Note that the author wasn't trying to deceive anyone, he just tripped on some common pitfalls (forgot to normalize the data and used an off-the-shelf implementation without looking into the details).

[1] There was only one attribute, so implementing this without using a naive bayes library was actually easier and produced the correct results.

6gvONxR4sf7o · on July 16, 2019

For others reading, there are still important biases these models pick up (for a variety of reasons I won't go into). The takeaway here is that some of the evidence you've heard about isn't really evidence, not that the biases aren't there.

Retric · on July 16, 2019

The first term may be more accurate than you might think. Elizabeth I of England ruled as Elizabeth Rex where Rex is Latin for "King" and Regina is the female term.

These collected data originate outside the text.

According to optB88-vdW//rev-vdW-DF2, CH2NH adsorbed on Si-terminated MnP-type RhSi(011) (axes b < a < c) (remark: the same calculation in rev-vdW-DF2 missed its lab check) has an adsorption energy E_ads (negative = bound) of -1.48 eV and a ΔE_f (vs. CH4(g), NH3(g), H2(g)) of 0.87 eV.
At the B2GP-PLYP-D3(BJ)//ωB97X-D3(BJ) level, gaseous ZnEtF (name: ethylfluorozinc) (remark: not checked against measurements; the ion is at best metastable; a dipole-bound anion wouldn't show in this basis) shows an adiabatic electron affinity (AEA) of -0.04 eV.
At the harmonic transition-state theory on optB88-vdW//rev-vdW-DF2 level, the surface reaction Rh(CH2CHCH2)3* + O* ⟶ Rh(CH2CHCH2)2(CH2CHCH)* + OH* on the Rh(111) slab (remark: the same calculation in rev-vdW-DF2 missed its lab check on barriers; a lower path, on which other bonds change too, may exist) shows a log10 of the forward reaction rate per site in s⁻¹ at unit coverages and 200 °C of 6.1, a log10 of the forward reaction rate per site in s⁻¹ at unit coverages and 300 °C of 7.3, a log10 of the forward reaction rate per site in s⁻¹ at unit coverages and 400 °C of 8.2 and a 300 °C reverse rate constant per site at unit coverages, log10(k/s⁻¹) of -9.9.
According to r2SCAN + T-matrix, an aluminum interstitial defect (Al_i) in diamond-cubic Ge (Fd-3m) (defect charge of +1) (remark: not checked against measurements) has a phonon-scattering resonance frequency f_res of 4.2 THz.
At the HSE06 on r2SCAN geometries level, an O atom (neighbours Ga at 1.85 Å (which has 4 O), Zn at 1.97 Å (3 O), Zn at 2.06 Å (3 O), Zn at 2.09 Å (5 O); 2.75 Å from the defect) at an O vacancy (charge 0; the missing O was bonded to 1 Ga and 2 Zn; nearest metals Ga at 1.5 Å, Zn at 1.6 Å, Zn at 2.0 Å, Ga at 3.1 Å and Zn at 3.6 Å) in amorphous Ga-Zn-O with Ga:Zn = 1:2 (remark: such values missed their lab check; a learned potential made the glass; the sign means little, as η is near 1) shows a ¹⁷O NMR quadrupolar coupling parameter C_Q of -2.76 MHz and a quadrupolar asymmetry of 1.
At the PBE0-D3(BJ) on r2SCAN+rVV10 geometries level, one HF molecule in OSG (SiCOH) with two methyl groups per three Si atoms (modeled as Si27C18O45H54) (single-cell bottleneck, center-to-nearest-atom distance 1.49 Å in the pristine glass, closest approach 1.56 Å between H and O) (remark: not checked against measurements; the glass is a bond-switching model; what the saddle joins is unconfirmed; a lower path may be missing; the top is approximate, as no saddle converged) shows a permeation barrier (highest point on the lowest-barrier path through the glass, relative to the free gas) of 0.02 eV and a diffusion energy barrier ΔE_diff (top of the easiest pathway through the glass, with the lowest-energy site as zero) of 0.48 eV.
According to r2SCAN+rVV10, a trimethylgallium molecule adsorbed on the bare (100) surface of MgO (molecular adsorbate, areal density 0.71 nm⁻²) has a shortest Ga(adsorbate)-O(surface) bond length of 2.04 Å and a largest adsorption-induced change in Ga-C bond length of 0.047 Å.
According to harmonic transition-state theory on r2SCAN+rVV10//rev-vdW-DF2, the reaction Ta((CH3)3CN)(N(CH3)2)3(NH2)* → Ta((CH3)3CN)(N(CH3)2)3(NH)* + H* on N-terminated ε-TaN(10-11) (remark: the same calculation in rev-vdW-DF2 missed its lab check on barriers) has a log10 of the forward rate constant in s⁻¹ at 200 °C of 6.3, a log10 of the forward rate constant in s⁻¹ at 300 °C of 7.5, a log10 of the forward rate constant in s⁻¹ at 400 °C of 8.4 and a 300 °C reverse rate constant per site at unit coverages, log10(k/s⁻¹) of -4.4.
According to DFT-r2SCAN, hexagonal SiC (P6_3mc) (4H, (10-11)[-12-10] shear, all other stress components relaxed) has a Cauchy shear stress at 1.4% shear strain of 2.89 GPa, a Cauchy shear stress at 3.5% shear strain of 7.19 GPa, a Cauchy shear stress at 7% shear strain of 14.1 GPa, a Cauchy shear stress at 10.5% shear strain of 20.6 GPa, a Cauchy shear stress at 14% shear strain of 26.4 GPa and a Cauchy shear stress at 17.5% shear strain of 31.5 GPa.
At the HSE06 ΔSCF on r2SCAN geometries level, an O atom (neighbours Zn at 1.94 Å (which has 4 O), Zn at 1.97 Å (4 O), Zn at 2.07 Å (4 O), In at 2.14 Å (6 O)) in amorphous In-Zn oxide (In:Zn = 1:2) (defect-free, quenched sample 2) (remark: not checked against measurements; a learned potential made the glass) shows a core-electron binding energy shift ΔCEBE of O 1s from the O mean in the defect-free film of 0.44 eV.
At the LAK on r2SCAN geometries level, Si3Ge (P-4m2) with Al on 1.04% of the Si sites (3.8×10²⁰ cm⁻³) (ordered alloy, periodic array of neutral dopants, site beside 2 Si and 2 Ge, at the undoped r2SCAN lattice, site symmetry mm2, no spin-orbit coupling) (remark: not checked against measurements; another form is close in energy, and other methods may prefer it) shows a number of mobile holes per impurity atom of 1.
According to collision-limit rate theory on PW6B95-D3(BJ)//ωB97X-D3(BJ), the homogeneous gas reaction in which TaF5 and Al(CH3)2Cl swap ligands to yield TaClF4 and Al(CH3)2F (remark: not checked against measurements; no saddle was found, and the real rate may be far lower; the pair may be trapped as a complex) has a log10 of an upper limit on the rate constant (cm³ molecule⁻¹ s⁻¹) at 100 °C in the high-pressure limit of -9.9, a log10 of an upper limit on the rate constant (cm³ molecule⁻¹ s⁻¹) at 200 °C in the high-pressure limit of -9.8, a log10 of an upper limit on the rate constant (cm³ molecule⁻¹ s⁻¹) at 300 °C in the high-pressure limit of -9.7 and a log10 of an upper limit on the rate constant (cm³ molecule⁻¹ s⁻¹) at 400 °C in the high-pressure limit of -9.7.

Technically in England Queen is an ambiguous term, queen regnant is the actual ruler, queen dowager is the widow of a king etc. But, again several European an other female rulers used the male term.

Hatshepsut crowned herself Pharaoh and maintained an elaborate legal fiction of maleness, because ya know she was in charge and could do what she wanted.

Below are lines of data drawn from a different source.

DFT results

Y5BS4 [I4/m] by r2SCAN -> B_0 92 GPa
LaVF₅ [C2/c, No. 15] by r2SCAN+U -> Pugh's ratio B/G 3.15, longitudinal speed of sound 5.37 km s⁻¹, transverse elastic wave velocity v_t 2.54 km s⁻¹, average speed of sound 2.85 km s⁻¹, Θ_D 332 K, theoretical minimum κ_L 0.88 W/m·K
BaLa2In2O7 [P42/mnm] by r2SCAN -> average Bader charge of Ba 1.57 e, average Bader charge of La 2.12 e, average Bader charge of In 1.93 e, average Bader charge of O -1.38 e
Hf6CrAl2 [P-62m] by r2SCAN -> magnitude of the Cr spin magnetic moment with spin-orbit coupling 2.54 μ_B
LaPoI [Pmmn, No. 59] by r2SCAN+rVV10 -> electron effective mass along the a axis 1.1 m_0, m_e*[010] 1.2 m_0, electron mass parallel to the c-axis 1.4 m_0
Ca2Pt3AuZn4 [P-4m2] by r2SCAN -> DOS(E_F) 0.33 per eV per atom
Y₈CAs₃Te₃ [R-3m, No. 166] by r2SCAN+rVV10 -> imaginary part of the interband dielectric function at 3 eV 5.8, imaginary part of the interband dielectric function at 5 eV 8.7
TiMnIrSn [F-43m] by r2SCAN -> net magnetization 0.0 Bohr magnetons per atom
RbNaPb₂I₆ [R3, No. 146] by r2SCAN+rVV10 -> average Bader charge of Rb 0.83 e, average Bader charge of Na 0.87 e, average Bader charge of Pb 1.03 e, average Bader charge of I -0.63 e
BaMn₂FeSi₂O₉ [C2, No. 5] by r2SCAN+U -> single-crystal elastic constant C46 -12.2 GPa
Y₃Ni₇As₄ [C2/m, No. 12] by r2SCAN -> (ρλ)_max (worst transport axis) 29.1 ×10⁻¹⁶ Ω m²
Li₂BaCoO₄ [I-42m, No. 121] by r2SCAN+U -> Curie point temperature 85 K, T_MFA 110 K, θ_CW 110 K, magnon bandwidth 23 meV, spin-wave stiffness constant D 49 meV Å², A_ex 0.95 pJ/m
C14H18N2O4S [P-1] by r2SCAN+rVV10 -> S-site V_zz -1.52 ×10²¹ V/m², asymmetry parameter η of the S EFG tensor 0.20, S quadrupolar coupling constant C_Q (absolute value) 2.54 MHz, S NQR frequency ν_NQR (highest line) 1.28 MHz
TbYO2(OH)2 [Pm] by HSE06 (remark: 4f levels left out) -> theoretical bandgap energy 5.7 eV
CaAgScTe₃ [P2₁/m, No. 11] by r2SCAN+rVV10 -> b-axis hole effective mass 0.16 m_0, valence-band hole effective mass at an angle of 7° to the reciprocal axis a* 0.93 m_0, effective hole mass along a direction tilted 7° from the c axis 1.6 m_0
Ba₂ZrSe₄ [I4/mmm, No. 139] by HSE06 -> theoretical direct gap E_g^dir 1.09 eV, theoretical band-gap energy (incl. SOC) 0.88 eV
TlHg₂UI₆ [R-3, No. 148] by r2SCAN+U -> m_e* (∥ ab) 3.5 m_0, electron mass parallel to the c-axis 4.3 m_0
SmAuPb [P6₃/mmc, No. 194] by r2SCAN -> imaginary part of the interband dielectric function at 0.5 eV 50, imaginary part of the interband dielectric function at 0.75 eV 61, imaginary part of the interband dielectric function at 1 eV 35, imaginary part of the interband dielectric function at 1.25 eV 25, imaginary part of the interband dielectric function at 1.5 eV 26, imaginary part of the interband dielectric function at 2 eV 18
MnRhTeO₆ [P-31c, No. 163] by r2SCAN+U -> number of electrons in occupied 5p states per Te atom 1.2, normalized first moment of the occupied Te 5p projected density of states about E_F -6.72 eV, number of electrons in occupied 2p states per O atom 5.0, normalized first moment of the occupied O 2p projected density of states about E_F -3.99 eV
KNb₄O₆ [P4/mmm, No. 123] by r2SCAN -> (ρλ)_max (worst transport axis) 20.2 ×10⁻¹⁶ Ω m²
HfZn₂Al₅ [C2/m, No. 12] by r2SCAN -> V/N 17 A^3/atom
Nb2CrRh9 [P4/mmm] by r2SCAN -> net magnetization 0.0 Bohr magnetons per atom
V4CH3 [R-3m] by r2SCAN -> C-site V_zz 0.38 ×10²¹ V/m², asymmetry parameter η of the C EFG tensor 0.00
FeCo₃ [Pmma, No. 51] by r2SCAN -> Fe atomic magnetic moment μ(Fe) 2.94 μ_B
KCaBiF₆ [P-6, No. 174] by r2SCAN shifted to the HSE06 gap -> long-wavelength index of refraction 1.65, optical permittivity ε_opt 2.73, real refractive index (589 nm) 1.67, double refraction at long wavelengths 0.016, optical birefringence at 589 nm 0.017, Abbe value 52
Mn8Ge [Fmmm] by r2SCAN -> average Bader charge of Mn 0.12 e, average Bader charge of Ge -0.96 e
CaSc₂Pd₉ [P4/mmm, No. 123] by r2SCAN -> imaginary part of the interband dielectric function at 3 eV 12, imaginary part of the interband dielectric function at 5 eV 7.2
TlOsF₆ [R-3m, No. 166] by r2SCAN -> Néel temperature T_N 2.9 K, T_MFA 7.1 K, θ_CW -14 K
Cu4TeSeS2 [I-4] by r2SCAN -> DOS(E_F) 0.71 per eV per atom
GdRu₄B₄ [I4₁/acd, No. 142] by r2SCAN -> Gd-site V_zz -5.87 ×10²¹ V/m², asymmetry parameter η of the Gd EFG tensor 0.29, Gd quadrupolar coupling constant C_Q (absolute value) 180 MHz, Gd NQR frequency ν_NQR (highest line) 91.4 MHz, Ru-site V_zz -5.66 ×10²¹ V/m², asymmetry parameter η of the Ru EFG tensor 0.82
V₅Rh₆Si [Immm, No. 71] by r2SCAN -> average QTAIM atomic volume of V 9.9 Å³, average QTAIM atomic volume of Rh 16.9 Å³, average QTAIM atomic volume of Si 10.1 Å³
Mg₁₄MnSb [P-6m2, No. 187] by r2SCAN -> magnitude of the Mn spin magnetic moment with spin-orbit coupling 4.21 μ_B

Hungary had two female kings Mary of the House of Anjou, and Maria Theresa.

Etc etc.

seba_dos1 · on July 16, 2019

Poland had King Jadwiga, although in common language people still call her a queen (as she actually became one a few years after she was crowned).

flo_hu · on July 16, 2019

Good point! I would see this rather as yet another argument for why you should simply give the actual output of the NLP algorithm.

So if people actually do the calculation King-Man+Woman and it comes closest to King, than they should report "King-Man+Woman~=King" and not "King-Man+Woman=Queen" (only because that's what they expected).

Sean1708 · on July 16, 2019

To be honest, I think the idea that we should expect ML algorithms to give a single, certain answer is misguided. I would expect the output from this algorithm to be "King - Man + Woman = King (90%), Queen (83%), Prince (70%)" or something like that, i.e. a list of answers with some measure of how "good" those answers are. Then again, I work in a field that doesn't really have categorical answers so maybe I'm missing something obvious.

flo_hu · on July 16, 2019

That's pretty much correct. You would typically calculate a vector for "King-Man+Woman" and then do a query on this based on a cosine distance (or similar measure) over the entire vocabulary.

The query would give you a ranked list of the closest word vectors with scores that indicate how good the match is.

piker · on July 16, 2019

But the example is only performing vector operations. You could perhaps normalize the distances of a number of vectors with a softmax or something to produce a probability across a set, but what's being presented in the paper is the "closest" vector following the operations in terms of cosine distance.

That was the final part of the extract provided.